I also grew up in the South, and my experience was also definitely a lot more limited and "both sides" coded than what I've heard from others I know who grew up in the north. Very much driven by the lost cause myth.
Slavery was billed as an unfortunate consequence of the South, lumped in with other "it was a different time" hand-waves of historical atrocities. The North was still sorta branded as the "good guys," but in a way that implied the Civil War was still necessary for the North to realize its "neglect" of Southern issues. And Southern leaders (still enslavers all, but again, "different time") were upheld as heroes who did the right thing by nobly fighting for their homes after the (again regrettable but still necessary) acts of secession. The "Union" and the Confederacy were basically framed like sports teams, with each side having pros and cons, and the Civil War was taught as a necessary reconciliation of their differences.

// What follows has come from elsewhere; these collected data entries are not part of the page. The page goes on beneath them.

Ca2ZrPt7P3 (I-4m2) by DFT (r2SCAN) -> E_f -1.12 eV per atom
Sc5Ru6Si (Immm) by DFT (r2SCAN) -> E_f -0.60 eV per atom
LaCrTaO6 (P-31c) by r2SCAN+U -> E_f -3.04 eV per atom
Rb4SeS (R-3m) by r2SCAN+rVV10 -> E_f -1.24 eV per atom
CsRbCl2F8 (I-4) by DFT (r2SCAN) -> E_f -1.53 eV per atom
LaRhZn (Pnma) by DFT (r2SCAN) -> E_f -0.70 eV per atom
BiCuHfS4 (Imma) by DFT (r2SCAN) -> E_f -0.96 eV per atom
NiCu3Al6 (P3m1) by DFT (r2SCAN) -> E_f -0.33 eV per atom
HfTi3Rh6 (P21/m) by DFT (r2SCAN) -> E_f -0.85 eV per atom
AuGaTe2 (P1) by r2SCAN+rVV10 -> E_f -0.17 eV per atom
Sr2CaZn9 (R-3m) by DFT (r2SCAN) -> E_f -0.20 eV per atom
C10H5FO3 (P-1) by r2SCAN+rVV10 -> E_f -0.34 eV per atom
Hf2ZrNbO (P4/mmm) by DFT (r2SCAN) -> E_f -1.10 eV per atom
Ba2YbIrO6 (Fm-3m) by DFT (r2SCAN) -> E_f -2.54 eV per atom
TlPbIrO4 (Imma) by DFT (r2SCAN) -> E_f -0.93 eV per atom
Ba4CaLa3Te8 (R-3m) by r2SCAN+rVV10 -> E_f -1.96 eV per atom
Rb3AlP2 (Ibam) by r2SCAN+rVV10 -> E_f -0.60 eV per atom
CuCo4GaSe8 (F-43m) by DFT (r2SCAN) -> E_f -0.41 eV per atom
Ni2CoSe4 (P-1) by DFT (r2SCAN) -> E_f -0.30 eV per atom
Hf3CoCu2Al3 (P-62m) by DFT (r2SCAN) -> E_f -0.48 eV per atom
Li6HgI8 (Fm-3m) by r2SCAN+rVV10 -> E_f -1.15 eV per atom
Ca3Pt8Ga (R3m) by DFT (r2SCAN) -> E_f -0.85 eV per atom
FeAl3Si2 (I4cm) by DFT (r2SCAN) -> E_f -0.13 eV per atom
Bi5Sb2O12 (C2/m) by DFT (r2SCAN) -> E_f -1.29 eV per atom
Y3Sc2Ge3 (P63/mcm) by DFT (r2SCAN) -> E_f -0.92 eV per atom
NaInUCl6 (P-31c) by r2SCAN+U -> E_f -1.85 eV per atom
potassium hexaiodotellurate (P21/c) by r2SCAN+rVV10 -> E_f -0.86 eV per atom
Na2ThBr6 (Pnnm) by r2SCAN+rVV10 -> E_f -1.88 eV per atom
C14H10F6N6 (C2/c) by r2SCAN+rVV10 -> E_f -0.38 eV per atom
Cs2TlRh3F12 (R-3m) by DFT (r2SCAN) -> E_f -2.15 eV per atom
ScZrMnNi3 (R3m) by DFT (r2SCAN) -> E_f -0.40 eV per atom
Tl2H2Se (C2/m) by r2SCAN+rVV10 -> E_f -0.19 eV per atom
DFT results

gas-phase reaction TiPh(NMe2)3 → Ti(NMe2)3 + Ph by a collision-limit estimate on CCSD(T)//PBE0-D3(BJ) (remark: not checked against measurements) => log₁₀ of the upper-bound high-pressure-limit rate coefficient in s⁻¹ at 200 °C -18.0, log₁₀ of the upper-bound high-pressure-limit rate coefficient in s⁻¹ at 300 °C -11.4, log₁₀ of the upper-bound high-pressure-limit rate coefficient in s⁻¹ at 400 °C -6.9
wurtzite AlN (P6_3mc), carbon on the nitrogen site neighboring the nitrogen vacancy (C_N–V_N), charge +1, spin 1/2, about Cs symmetry, nucleus: Al with 3 N at 1.83 to 1.85 Å, with the most spin, mean of 2 alike by HSE06 (remark: the isotropic part lacks core polarization) => smallest-magnitude principal value of the ²⁷Al hyperfine tensor 41.7 MHz, intermediate-magnitude principal value of the ²⁷Al hyperfine tensor 42.0 MHz, ²⁷Al principal hyperfine constant Aii (largest in magnitude) 79.0 MHz
OsYB4 (Pbam), structure optimized with r2SCAN, axes chosen so that b > a > c by HSE06 => G/A (ballistic) across (001) 0.196 ×10¹⁵ S/m², G/A (ballistic) across (100) 0.242 ×10¹⁵ S/m², G/A (ballistic) across (010) 0.212 ×10¹⁵ S/m², G/A (ballistic) across (110) 0.240 ×10¹⁵ S/m², G/A (ballistic) across (101) 0.215 ×10¹⁵ S/m², G/A (ballistic) across (011) 0.202 ×10¹⁵ S/m²
zinc-blende InAs (F-43m), calcium on the indium site (Ca_In), [defect] = 1×10²⁰ cm⁻³, q = -1, ignoring scattering from mobile carriers by r2SCAN + T-matrix and Boltzmann transport (remark: this method missed its lab check on dopants that give free carriers; the defect's scattering is probably a little low; the host's gap nearly or wholly closes in this functional) => phononic thermal conductivity kph at 200 K 15.7 W/m·K, phononic thermal conductivity kph at 400 K 8.98 W/m·K, phononic thermal conductivity kph at 600 K 6.28 W/m·K
elementary step *SiF → *F + *Si on the Si-terminated tetragonal MoSi2(112) surface by harmonic transition-state theory on optB88-vdW//rev-vdW-DF2 (remark: the same calculation in rev-vdW-DF2 missed its lab check on barriers; the surface itself rearranges) => log10 of the rate constant of the forward reaction in s⁻¹ at 200 °C 6.4, log10 of the rate constant of the forward reaction in s⁻¹ at 300 °C 7.5, log10 of the rate constant of the forward reaction in s⁻¹ at 400 °C 8.3, log10 of the reverse rate constant in s⁻¹ at 300 °C, per site at unit coverages 1.7
dissociative electron attachment to gas-phase InCl3(AsH3) producing InCl3⁻ and AsH3 by r2SCAN-D4//ωB97X-D3(BJ) (remark: not checked against measurements) => minimum energy thermochemically required for the reaction at 0 K -1.95 eV
(OH + H)/Ge(100)-(2×1) with one pair on every dimer and all pairs oriented alike along the row, band of the bend of OH bonded to Ge (the lower in wavenumber of 2 such; one mode per cell) at the reacting site after the step O-H* + HfCl4 → O-HfCl3* + HCl, 1.3 nm² surface cell by r2SCAN+rVV10 (remark: the product may have lower forms) => harm. freq. 914 cm^-1, harmonic wavenumber after deuteration (H → D) 681 cm^-1
an O vacancy holding one H in amorphous In-Ga oxide (In:Ga = 2:1) by HSE06 (remark: a learned potential made the glass; not checked against measurements; in r2SCAN it would probably ionise first at some sites) => standard deviation over sites of the lowest single-hop migration barrier for H moving between metal atoms, charge state +1 0.66 eV, SD over sites of the lowest one-hop barrier from H on a metal to a hydroxyl, charge state +1 0.35 eV
bare Ru(0001), reaction HfCpCl3 → C5H4Cl3Hf* + H* (by C-H scission; HfCpCl3 = trichloro(cyclopentadienyl)hafnium) at a full inhibitor layer of acetylacetone (enol) (bound by Hacac → C5H7O2* + ½ H2; 2.5 per nm²), 1.57 nm² cell, gas at 10 Pa by transition-state theory on rev-vdW-DF2//r2SCAN+rVV10 (remark: not checked against measurements; assumes that the H is carried off; the inhibitors move aside, over an unknown barrier; with estimated vibrations) => log₁₀ of the net reaction rate per surface site (s⁻¹) at 150 °C, side reactions ignored -2.4, log₁₀ of the net reaction rate per surface site (s⁻¹) at 250 °C, side reactions ignored -2.3, log₁₀ of the net reaction rate per surface site (s⁻¹) at 350 °C, side reactions ignored -2.2
vacancy-compensated Sc-doped Pca2₁ Hf0.5Zr0.5O2, Sc on 6.25% of cation sites and vacancies on 1.56% of O sites, zero stress, one Hf15Zr15Sc2O63 SQS supercell, coherent switching path through the t-phase by PBEsol (remark: the same calculation in r2SCAN+rVV10 missed its lab check; real films switch at far lower fields) => intrinsic switching field from the maximum slope of the energy path, forward 11.3 MV/cm, intrinsic coercive field from the maximum slope of the switching path, backward 10.8 MV/cm
ring opening of adsorbed cyclo[CCCCHCHCH] to CCHCHCHCC* on Ir(111) by harmonic transition-state theory on RPBE//rev-vdW-DF2 => log10 of the rate constant of the forward reaction in s⁻¹ at 200 °C 3.3, log10 of the rate constant of the forward reaction in s⁻¹ at 300 °C 5.0, log10 of the rate constant of the forward reaction in s⁻¹ at 400 °C 6.3, decadic logarithm of the backward rate coefficient in s⁻¹ at 300 °C -1.8
Si-doped GaN (P63mc, 1.39% of N sites substituted, 6.1×10²⁰ cm⁻³), periodic dopants in charge state q = 0, undoped lattice parameters from r2SCAN, w/o SOC by LAK on r2SCAN geometries (remark: not checked against measurements; the valence band edge is ill-defined) => calculated mean height above the valence band edge of the majority-spin impurity band in the forbidden gap 0.58 eV, calculated offset from the valence band maximum to the bottom of the majority-spin in-gap dopant band 0.49 eV, calculated energy from the top of the valence band to the top of the majority-spin impurity band within the bandgap 0.65 eV, electron filling of the in-gap majority-spin dopant band 100 %, Si site-projected character of the majority-spin impurity band (IB) within the bandgap 22 %, fraction of the majority-spin in-gap impurity band localized on the nearest neighbors of Si 25 %
InP (F-43m), cleavage fracture along a (110) sheet of H_i defects, H areal density 4.05 nm⁻² or 1 per 2D primitive cell, no net charge, interplanar spacing 2.09 Å at the cut, both faces In/P-terminated, H left on the relaxed surface after cleavage by r²SCAN (remark: may be a surface state) => ionization energy from the highest occupied level of the H-containing surface 4.38 eV
amorphous Ga2O3, Ga atom (with a share of the trapped electrons; neighbours O at 1.90, 1.93, 2.05 and 2.19 Å; nearest metal Ga at 2.36 Å; 1.92 Å from the defect) at an O vacancy holding one H (charge -1; as H on metal; the missing O was bonded to 3 Ga; nearest metals Ga at 1.7 Å, Ga at 1.9 Å, Ga at 2.2 Å, Ga at 2.7 Å and Ga at 3.2 Å) by HSE06 on r2SCAN geometries (remark: such values missed their lab check; a learned potential made the glass; metals trap two of the electrons, and in HSE06 such forms are almost never as stable as charge +1) => C_Q(⁷¹Ga) -31.0 MHz, quadrupole asymmetry parameter η 0.61
surface reaction Ta(CH3)2Cl(a) → Ta(CH3)2(a) + Cl(a) on the N termination of ε-TaN(10-11) by harmonic transition-state theory on RPBE//rev-vdW-DF2 => log10 of the rate constant of the forward reaction in s⁻¹ at 200 °C 10.8, log10 of the rate constant of the forward reaction in s⁻¹ at 300 °C 11.2, log10 of the rate constant of the forward reaction in s⁻¹ at 400 °C 11.5, log10 of the reverse rate constant in s⁻¹ at 300 °C, per site at unit coverages 6.2
the fcc Cu(111) / Mo-terminated A15 Mo3Si(001) junction, listed from the bottom up, matched at 17:4 surface cells, strained by up to 1.9%, each crystal's close-packed rows turned from the last one's by 7° by r²SCAN (remark: an idealized interface; a lower structure may exist) => interface plane spacing, Cu (lower) / Mo3Si (upper) 0.86 Å, closest Cu–Si contact across the lower Cu/upper Mo3Si interface 2.38 Å, closest Cu–Mo contact across the lower Cu/upper Mo3Si interface 2.57 Å
dissociation of star-shaped C4* into CCC* and C* on Si-terminated NiSi2(111), star-C4: three bare carbon atoms around a fourth by rev-vdW-DF2 (remark: not checked against measurements; the surface itself rearranges) => reaction energy with each species adsorbed separately -0.61 eV
alpha-quartz SiO2 (P3_221), selenium on the oxygen site (Se_O), net magnetization 1 μB (q = -1), 0 μB (q = -2), metastable geometry for q = -1 by DD-r2SCAN (remark: one charge is never the lowest (negative U); such values missed their lab check) => vertical optical emission energy, conduction band to defect, charge -1 before capture 2.37 eV, vertical photoionization energy for electron emission from charge state -2 4.52 eV, vertical luminescence energy for valence-band hole capture, initial defect charge -2 6.06 eV, vertical photoionization energy for hole emission from charge state -1 8.21 eV
diamond cubic Si (Fd-3m), interstitial Cr, charge +1, spin 5/2, about Td symmetry, nucleus: Si with 4 Si at 2.35 to 2.36 Å, 5.95 Å from the atom with the most spin, mean of 12 alike by HSE06 (remark: the isotropic part lacks core polarization) => ²⁹Si A-tensor principal component of least magnitude -0.96 MHz, ²⁹Si hyperfine parameter A2 (principal values ordered by magnitude) -1.00 MHz, largest-magnitude principal component of A(²⁹Si) -1.40 MHz
Al7BN8 (Cm), Mo on Al's site, an ordered alloy, on the 4b site with 4 N neighbours at a mean 1.90 Å by HSE06 => nearest-neighbour Mo–N distance, charge state +3 1.79 Å, off-centre displacement of the Mo atom at charge +3 0.14 Å, nearest-neighbour Mo–N distance, charge state +2 1.80 Å, off-centre displacement of the Mo atom at charge +2 0.14 Å, nearest-neighbour Mo–N distance, charge state +1 1.92 Å, off-centre displacement of the Mo atom at charge +1 0.18 Å
single Mo atom on Se-deficient freestanding monolayer GaSe, one Se atom removed from the top surface, adatom arriving from the upper side, at its relaxed position by r2SCAN+rVV10 => QTAIM charge of Mo 0.43 e, site-projected moment of Mo (Hirshfeld scheme) 3.39 μB, total spin moment M_tot 4 μB, shortest Mo-Ga distance 2.54 Å, shortest Mo-Se distance 2.85 Å
amorphous In-Ga-Zn-O (In:Ga:Zn = 3:1:1), O atom (neighbours Ga at 1.84 Å (which has 4 O), Zn at 1.97 Å (4 O), In at 2.21 Å (6 O)), defect-free quenched configuration #3, spectral broadening 1 eV, measured ZnO peak used as the energy calibration standard by r2SCAN with half a core hole (remark: such values missed their lab check; a learned potential made the glass) => O K-edge onset energy (σ = 0.25 Mb) 531.84 eV, center of mass of the O K-edge XAS spectrum between 528 and 548 eV 538.91 eV, energy position of peak 1 of 3 in the O K-edge X-ray absorption near-edge structure 533.8 eV, O K-edge absorption peak energy (2nd of 3 peaks) 536.6 eV, energy of the 3rd of 3 peaks in the O K-edge XAS spectrum 541.5 eV
Ta (Im-3m), under uniaxial compression along [100], all other stress components relaxed by r²SCAN => Ta–Ta bond length (most elongated bond, 0% compressive strain) 3.303 Å, Ta–Ta bond length (most elongated bond, 0.8% compressive strain) 3.313 Å, Ta–Ta bond length (most elongated bond, 2% compressive strain) 3.329 Å, Ta–Ta bond length (most elongated bond, 4% compressive strain) 3.357 Å, Ta–Ta bond length (most elongated bond, 5% compressive strain) 3.372 Å, Ta–Ta bond length (most elongated bond, 5.5% compressive strain) 3.382 Å
W_2/α-Al2O3(0001) (fluorinated surface, 15.3 bridging F nm⁻²), most stable structure located, not reacted with the substrate by PBEsol (remark: the same calculation in r2SCAN+rVV10 missed its lab check; the flat form isn't level) => Eb/n relative to isolated adatoms (positive = attractive) 2.69 eV, energy cost of splitting off one atom as an isolated adatom 5.39 eV, excess energy per atom relative to the bulk metal 6.44 eV, per-atom atomization energy of the supported cluster, to free atoms and the bare surface 2.71 eV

a calculation of effective masses (r2SCAN on HSE06's structure, without spin-orbit coupling) run on CuCdSi3As5 in P1 finished: smallest principal effective mass of holes = 0.15 m0, highest hole effective mass in any crystal direction = 1.86 m0, separation ΔE between the top valence band and the next lower band at the hole band edge = 0.23 eV, smallest vertical gap to the next band up among states near the conduction band edge = 0.76 eV, smallest energy separation to the next band among states near the valence band maximum = 0.16 eV, larger of the average electron and hole effective masses in r2SCAN = 0.33 m0
r2SCAN+D4 run on I2N2TiZr in Pmm2, No. 25 finished: smallest principal effective mass of holes = 0.17 m0, highest hole effective mass in any crystal direction = 1.48 m0, separation ΔE between the top valence band and the next lower band at the hole band edge = 0.44 eV, average in-plane m_h* = 0.30 m0
a calculation of effective masses (r2SCAN on HSE06's structure, without spin-orbit coupling) run on CuTe2Y in P3m1, No. 156 finished: smallest principal effective mass of holes = 0.304 m0, highest hole effective mass in any crystal direction = 0.706 m0, separation ΔE between the top valence band and the next lower band at the hole band edge = 0.01 eV
a calculation of effective masses (r2SCAN on HSE06's structure, without spin-orbit coupling) run on MgCN2 (magnesium cyanamide) in R-3m, No. 166 finished: smallest principal effective mass of holes = 1.43 m0, highest hole effective mass in any crystal direction = 1.69 m0, separation ΔE between the top valence band and the next lower band at the hole band edge = 0.00 eV, minimum vertical separation between the two lowest conduction bands near the CBM (r2SCAN) = 3.02 eV, smallest energy separation to the next band among states near the valence band maximum = 0.00 eV
r2SCAN+U+rVV10 run on MgMnBr4 in R-3m finished: smallest principal effective mass of holes = 1.56 m0, separation ΔE between the top valence band and the next lower band at the hole band edge = 0.00 eV
a calculation of effective masses (r2SCAN on HSE06's structure, without spin-orbit coupling) run on As4CdSi2Zn in I-4, No. 82 finished: smallest principal effective mass of holes = 0.33 m0, highest hole effective mass in any crystal direction = 0.47 m0, separation ΔE between the top valence band and the next lower band at the hole band edge = 0.13 eV, smallest vertical gap to the next band up among states near the conduction band edge = 0.21 eV, smallest energy separation to the next band among states near the valence band maximum = 0.06 eV, absolute CBM offset between spin channels = 0.00 eV
a calculation of effective masses (r2SCAN on HSE06+D3's structure, without spin-orbit coupling) run on LiGaSe2 (lithium selenogallate) in I4/mcm, No. 140 finished: smallest principal effective mass of holes = 0.43 m0, highest hole effective mass in any crystal direction = 1.70 m0, separation ΔE between the top valence band and the next lower band at the hole band edge = 0.57 eV, smallest vertical gap to the next band up among states near the conduction band edge = 1.94 eV, smallest energy separation to the next band among states near the valence band maximum = 0.39 eV, larger of the average electron and hole effective masses in r2SCAN = 0.58 m0
a calculation of effective masses (r2SCAN on HSE06's structure, without spin-orbit coupling) run on SrSnO3 (strontium stannate) in Imma, No. 74 finished: smallest principal effective mass of holes = 1.39 m0, highest hole effective mass in any crystal direction = 2.90 m0, separation ΔE between the top valence band and the next lower band at the hole band edge = 0.54 eV, smallest vertical gap to the next band up among states near the conduction band edge = 3.74 eV, smallest energy separation to the next band among states near the valence band maximum = 0.15 eV
r2SCAN+D4 run on ScOCl (scandium oxychloride) in Pmmn, No. 59 finished: smallest principal effective mass of holes = 1.44 m0, highest hole effective mass in any crystal direction = 8.40 m0, separation ΔE between the top valence band and the next lower band at the hole band edge = 0.12 eV, intralayer anisotropy factor of m_e* (largest/smallest) = 3.8, lightest in-plane electron effective mass = 0.86 m0
a calculation of effective masses (r2SCAN on HSE06's structure, without spin-orbit coupling) run on HgS4SiTl2 in I-42m, No. 121 finished: smallest principal effective mass of holes = 1.26 m0, highest hole effective mass in any crystal direction = 1.88 m0, separation ΔE between the top valence band and the next lower band at the hole band edge = 0.27 eV, smallest vertical gap to the next band up among states near the conduction band edge = 1.49 eV, smallest energy separation to the next band among states near the valence band maximum = 0.20 eV, absolute CBM offset between spin channels = 0.00 eV
a calculation of effective masses (r2SCAN on HSE06+D3's structure, without spin-orbit coupling) run on SbSCl in Pnma finished: smallest principal effective mass of holes = 0.45 m0, highest hole effective mass in any crystal direction = 1.17 m0, separation ΔE between the top valence band and the next lower band at the hole band edge = 0.72 eV, smallest vertical gap to the next band up among states near the conduction band edge = 0.30 eV, smallest energy separation to the next band among states near the valence band maximum = 0.45 eV
a calculation of effective masses (r2SCAN on HSE06's structure, without spin-orbit coupling) run on kesterite CZGSe finished: smallest principal effective mass of holes = 0.55 m0, highest hole effective mass in any crystal direction = 0.75 m0, separation ΔE between the top valence band and the next lower band at the hole band edge = 0.09 eV, smallest vertical gap to the next band up among states near the conduction band edge = 1.55 eV, smallest energy separation to the next band among states near the valence band maximum = 0.02 eV, larger of the average electron and hole effective masses in r2SCAN = 0.67 m0
a calculation of effective masses (r2SCAN on HSE06's structure, without spin-orbit coupling) run on BCuO2 in I-42d, No. 122 finished: smallest principal effective mass of holes = 6.80 m0, highest hole effective mass in any crystal direction = 47.08 m0, separation ΔE between the top valence band and the next lower band at the hole band edge = 0.19 eV, smallest vertical gap to the next band up among states near the conduction band edge = 3.31 eV, smallest energy separation to the next band among states near the valence band maximum = 0.00 eV
a calculation of effective masses (r2SCAN on HSE06's structure, without spin-orbit coupling) run on malayaite (CaO5SiSn) finished: smallest principal effective mass of holes = 1.33 m0, highest hole effective mass in any crystal direction = 24.85 m0, separation ΔE between the top valence band and the next lower band at the hole band edge = 0.46 eV, smallest vertical gap to the next band up among states near the conduction band edge = 2.60 eV, smallest energy separation to the next band among states near the valence band maximum = 0.29 eV
a calculation of effective masses (r2SCAN on HSE06+D3's structure, without spin-orbit coupling) run on Sn2SeS in Pmn21 finished: smallest principal effective mass of holes = 0.11 m0, highest hole effective mass in any crystal direction = 4.00 m0, separation ΔE between the top valence band and the next lower band at the hole band edge = 0.58 eV, smallest vertical gap to the next band up among states near the conduction band edge = 0.56 eV, smallest energy separation to the next band among states near the valence band maximum = 0.17 eV
a calculation of effective masses (r2SCAN on HSE06's structure, without spin-orbit coupling) run on GeNa2O6Te in R3, No. 146 finished: smallest principal effective mass of holes = 13.66 m0, highest hole effective mass in any crystal direction = 34.41 m0, separation ΔE between the top valence band and the next lower band at the hole band edge = 0.16 eV, smallest vertical gap to the next band up among states near the conduction band edge = 3.21 eV, smallest energy separation to the next band among states near the valence band maximum = 0.01 eV
a calculation of effective masses (r2SCAN on HSE06's structure, without spin-orbit coupling) run on Ba2PbTeO6 in C2/m finished: smallest principal effective mass of holes = 0.69 m0, highest hole effective mass in any crystal direction = 2.45 m0, separation ΔE between the top valence band and the next lower band at the hole band edge = 1.06 eV, smallest vertical gap to the next band up among states near the conduction band edge = 1.98 eV, smallest energy separation to the next band among states near the valence band maximum = 0.97 eV, absolute CBM offset between spin channels = 0.00 eV
a calculation of effective masses (r2SCAN on HSE06+D3's structure, without spin-orbit coupling) run on CuP3Si2 in Cmc2_1, No. 36 finished: smallest principal effective mass of holes = 0.49 m0, highest hole effective mass in any crystal direction = 1.51 m0, separation ΔE between the top valence band and the next lower band at the hole band edge = 0.01 eV, smallest vertical gap to the next band up among states near the conduction band edge = 0.00 eV, smallest energy separation to the next band among states near the valence band maximum = 0.00 eV, larger of the average electron and hole effective masses in r2SCAN = 0.69 m0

I also put "Union" in quotations because I learned more recently that even this type of language plays into the lost cause myth. It encourages people to think of the Union and the Confederacy as equal peers that emerged from a collapsed United States, and only by rejoining with the Union could the United States exist once again. The reality is that the United States never collapsed, and the aftermath of the Civil War was not a reunification, but the defeat of an unjust rebellion.
Defeat? The aftermath was the subversion of any attempt to hold the traitors responsible. Set everything up for the "business plot/coup", which was a successful silent coup of the federal government. This country has always been fucked.